Here is another tool that I have a love hate relationship with. While it is amazingly compact, it sucks for digging anything larger than a personal foxhole. No matter what era, if you get a real MILSPEC item you will be pleased with both its durability and quality. I’ll hit history over the next few paragraphs but here are some things to look for when you purchase an E-Tool, as there are many fakes that will buckle and break on you, or I’ve seen some where the screw device near the spade will not hold fast. From Gazerstar’s eBay U.S. Entrenching Tool Identification — Spot a Fake!:
1. Fakes are not normally marked with MILSPEC markings [“U.S,” and many models: maker’s name and date].
2. Fakes are generally manufactured with shortcuts: softer wooden handles; cheap steel stamped/flat blades; shorter hilts in the folding varieties; bolted instead of riveted; and shorder handles.
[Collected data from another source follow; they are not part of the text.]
First-principles data

Calculations on As₂CaRh (Pnma) with r²SCAN+rVV10 yield a spin polarisation of the current, negative for the minority spin of 0.00 %, a root-mean-square Fermi velocity of 4.03 10⁵ m/s, a lowest plasma frequency of any direction of 1.41 eV, a resistivity times mean free path of 23.7 10⁻¹⁶ Ω m², a resistivity times mean free path, along the best axis of 16.0 10⁻¹⁶ Ω m² and a resistivity times mean free path, along the worst axis of 95.6 10⁻¹⁶ Ω m².

Calculations on Al₁₀CaOs₂ (Cmcm) with r²SCAN yield a spin polarisation of the current, negative for the minority spin of 0.00 %, a lowest plasma frequency of any direction of 1.97 eV, a highest plasma frequency of any direction of 2.31 eV, a resistivity times mean free path of 35.6 10⁻¹⁶ Ω m², a resistivity times mean free path, along the best axis of 32.7 10⁻¹⁶ Ω m² and a resistivity times mean free path, along the worst axis of 41.5 10⁻¹⁶ Ω m².

Calculations on Bi2Ge3Te6 (R3m) with r²SCAN+rVV10 yield a spin polarisation of the current, negative for the minority spin of 0.00 %, a root-mean-square Fermi velocity of 2.87 10⁵ m/s, a lowest plasma frequency of any direction of 0.72 eV, a resistivity times mean free path of 225.9 10⁻¹⁶ Ω m², a resistivity times mean free path, along the best axis of 204.0 10⁻¹⁶ Ω m² and a resistivity times mean free path, along the worst axis of 287.8 10⁻¹⁶ Ω m².

Calculations on Se₃Sn (P2₁/m) with r²SCAN+rVV10 yield a spin polarisation of the current, negative for the minority spin of 0.00 %, a root-mean-square Fermi velocity of 3.63 10⁵ m/s, a lowest plasma frequency of any direction of 0.93 eV, a resistivity times mean free path of 119.1 10⁻¹⁶ Ω m², a resistivity times mean free path, along the best axis of 87.7 10⁻¹⁶ Ω m² and a resistivity times mean free path, along the worst axis of 209.3 10⁻¹⁶ Ω m².

Calculations on S₆Sn₅ (C2/m) with r²SCAN+rVV10 yield a spin polarisation of the current, negative for the minority spin of 0.00 %, a root-mean-square Fermi velocity of 5.00 10⁵ m/s, a lowest plasma frequency of any direction of 2.47 eV, a resistivity times mean free path of 30.7 10⁻¹⁶ Ω m², a resistivity times mean free path, along the best axis of 24.2 10⁻¹⁶ Ω m² and a resistivity times mean free path, along the worst axis of 45.0 10⁻¹⁶ Ω m².

Calculations on CaGaN (P4/nmm) with r²SCAN yield a spin polarisation of the current, negative for the minority spin of 0.00 %, a lowest plasma frequency of any direction of 1.94 eV, a highest plasma frequency of any direction of 4.99 eV, a resistivity times mean free path of 25.2 10⁻¹⁶ Ω m², a resistivity times mean free path, along the best axis of 18.4 10⁻¹⁶ Ω m² and a resistivity times mean free path, along the worst axis of 96.7 10⁻¹⁶ Ω m².

Calculations on N₄Sc₃Ti (Cmmm) with r²SCAN yield a spin polarisation of the current, negative for the minority spin of 0.00 %, a lowest plasma frequency of any direction of 4.63 eV, a highest plasma frequency of any direction of 4.77 eV, a resistivity times mean free path of 16.1 10⁻¹⁶ Ω m², a resistivity times mean free path, along the best axis of 15.6 10⁻¹⁶ Ω m² and a resistivity times mean free path, along the worst axis of 16.9 10⁻¹⁶ Ω m².

With r²SCAN, we obtain for SrPd (Cmcm) a spin polarisation of the current, negative for the minority spin of 0.00 %, a lowest plasma frequency of any direction of 1.84 eV, a highest plasma frequency of any direction of 2.15 eV, a resistivity times mean free path of 61.0 10⁻¹⁶ Ω m², a resistivity times mean free path, along the best axis of 46.0 10⁻¹⁶ Ω m² and a resistivity times mean free path, along the worst axis of 81.7 10⁻¹⁶ Ω m².

Calculations on CrB-type CaSi with r²SCAN yield a spin polarisation of the current, negative for the minority spin of 0.00 %, a lowest plasma frequency of any direction of 1.93 eV, a highest plasma frequency of any direction of 3.32 eV, a resistivity times mean free path of 31.0 10⁻¹⁶ Ω m², a resistivity times mean free path, along the best axis of 22.0 10⁻¹⁶ Ω m² and a resistivity times mean free path, along the worst axis of 51.8 10⁻¹⁶ Ω m².

With r²SCAN, we obtain for HfPt₆Ta (P6₃/mmc) a spin polarisation of the current, negative for the minority spin of 0.00 %, a lowest plasma frequency of any direction of 1.99 eV, a highest plasma frequency of any direction of 2.63 eV, a resistivity times mean free path of 29.0 10⁻¹⁶ Ω m², a resistivity times mean free path, along the best axis of 23.5 10⁻¹⁶ Ω m² and a resistivity times mean free path, along the worst axis of 54.1 10⁻¹⁶ Ω m².

Calculations on Au₃Ta (I4/mmm) with r²SCAN yield a spin polarisation of the current, negative for the minority spin of 0.00 %, a lowest plasma frequency of any direction of 4.32 eV, a highest plasma frequency of any direction of 4.40 eV, a resistivity times mean free path of 15.9 10⁻¹⁶ Ω m², a resistivity times mean free path, along the best axis of 15.6 10⁻¹⁶ Ω m² and a resistivity times mean free path, along the worst axis of 16.0 10⁻¹⁶ Ω m².

With r²SCAN+rVV10, we obtain for BiHgLi₂ (F4̄3m) a spin polarisation of the current, negative for the minority spin of 0.00 %, a root-mean-square Fermi velocity of 5.54 10⁵ m/s, a lowest plasma frequency of any direction of 4.66 eV, a resistivity times mean free path of 13.2 10⁻¹⁶ Ω m², a resistivity times mean free path, along the best axis of 13.2 10⁻¹⁶ Ω m² and a resistivity times mean free path, along the worst axis of 13.2 10⁻¹⁶ Ω m².

With r²SCAN+rVV10, we obtain for AsBr₆Cs₂Hg (Fm3̄m) a spin polarisation of the current, negative for the minority spin of 0.00 %, a root-mean-square Fermi velocity of 7.27 10⁵ m/s, a lowest plasma frequency of any direction of 2.76 eV, a resistivity times mean free path of 48.2 10⁻¹⁶ Ω m², a resistivity times mean free path, along the best axis of 48.2 10⁻¹⁶ Ω m² and a resistivity times mean free path, along the worst axis of 48.2 10⁻¹⁶ Ω m².

Calculations on Ge₂Zr (Cmcm) with r²SCAN yield a spin polarisation of the current, negative for the minority spin of 0.00 %, a lowest plasma frequency of any direction of 2.16 eV, a highest plasma frequency of any direction of 4.08 eV, a resistivity times mean free path of 25.3 10⁻¹⁶ Ω m², a resistivity times mean free path, along the best axis of 18.7 10⁻¹⁶ Ω m² and a resistivity times mean free path, along the worst axis of 56.0 10⁻¹⁶ Ω m².

With r²SCAN, we obtain for BeMo (Cmcm) a spin polarisation of the current, negative for the minority spin of 0.00 %, a lowest plasma frequency of any direction of 2.57 eV, a highest plasma frequency of any direction of 3.51 eV, a resistivity times mean free path of 28.9 10⁻¹⁶ Ω m², a resistivity times mean free path, along the best axis of 23.5 10⁻¹⁶ Ω m² and a resistivity times mean free path, along the worst axis of 34.3 10⁻¹⁶ Ω m².

With r²SCAN+rVV10, we obtain for Te₃Ti (P2₁/m) a spin polarisation of the current, negative for the minority spin of 0.00 %, a root-mean-square Fermi velocity of 6.50 10⁵ m/s, a lowest plasma frequency of any direction of 0.80 eV, a resistivity times mean free path of 27.5 10⁻¹⁶ Ω m², a resistivity times mean free path, along the best axis of 13.2 10⁻¹⁶ Ω m² and a resistivity times mean free path, along the worst axis of 298.7 10⁻¹⁶ Ω m².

3. Fakes may be found covered with a MILSPEC carrier or vice versa.
4. Some very smart folks also produce “Reproductions,” which might be modern versions of MILSPEC, or might be good looking, but non-functional investments…
5. Fakes have been around at least 50 years in some cases. Just because a shovel was bought at the Estate Sale of a former veteran doesn’t necessarily mean it was a genuine MILSPEC Entrenching Tool…
Entrenching tools go back at least to the times of the Roman Legion. Julius Caesar, as well as other ancient writers, documented the use of spades and other digging implements as important tools of war. The Roman Legion when on the march dug a ditch and rampart around their camps every night where established camps were not available, and we thought foxholes and machinegun positions blew.
During the 20th century, the ancestor of the modern entrenching tool appeared in the form of the handled entrenching shovel or spade, designed to be used with both hands, yet more compact than traditional, full-sized engineer shovels or spades. These tools became extremely important with the introduction of trench warfare. Entrenching tools designed for the individual infantryman soon appeared with short straight handles, T-handles, D-handles, and other designs.
During World War I, the entrenching spade was also pressed into service as a weapon. In the close confines of a trench, rifles and fixed bayonets were often too long for effective use, and entrenching tools were often used as auxiliary arms for close-quarter fighting.
After World War I, entrenching tools were again redesigned to be more compact and lighter in weight. Folding designs became increasingly popular, usually incorporating a fixed handle with a folding shovel head, and sometimes encompassing a pick into the design. Like all individual entrenching tools, they were designed to be easily carried as part of an infantry soldier’s standard pack equipment.
The United States Army folding spade, or entrenching tool, has evolved from a single fold spade with a straight handle; to a tri-fold design with a modified “D” handle design with all steel construction, to a similar light weight plastic and steel tri-fold design adopted by NATO as the standard issue entrenching tool. Other folding variants have also been issued. The latest light weight plastic tri-fold design is thirty percent lighter than the all-steel tri-fold was: 1.5 pounds (0.68 kg) instead of 2.25 pounds (1.02 kg).
Entrenching tools, if strongly built, can also be used as weapons. Some entrenching tools can be even sharpened on one or both sides of the blade to be used as cutting tools or weapons; in fact, when used as such, the tool’s sharp, thick edges are strong enough to cut through flesh and bone. During the Second World War, entrenchment spades were used in close quarters combat between German and Soviet forces. Soviet Spetsnaz units were well trained in the use of the standard short-handled Russian entrenching shovel (“saperka”) as a weapon; by the nature of their missions, such tools were only rarely used for digging or entrenching positions. Modern commando forces, too, are trained to fight with entrenchment tools.
Many millions of surplus entrenching tools have made their way into the hands of civilians. They are commonly used for camping, gardening and by war re-enactment groups. Some people collect the older issue entrenching tools as military memorabilia.
I carry one of these beauties in my bug-out-bag because it has always proved such a useful implement; and in the case of zombies the serrated edge will do wonders in lobbing off head, or it can be configured as a pick axe for massive brain trauma.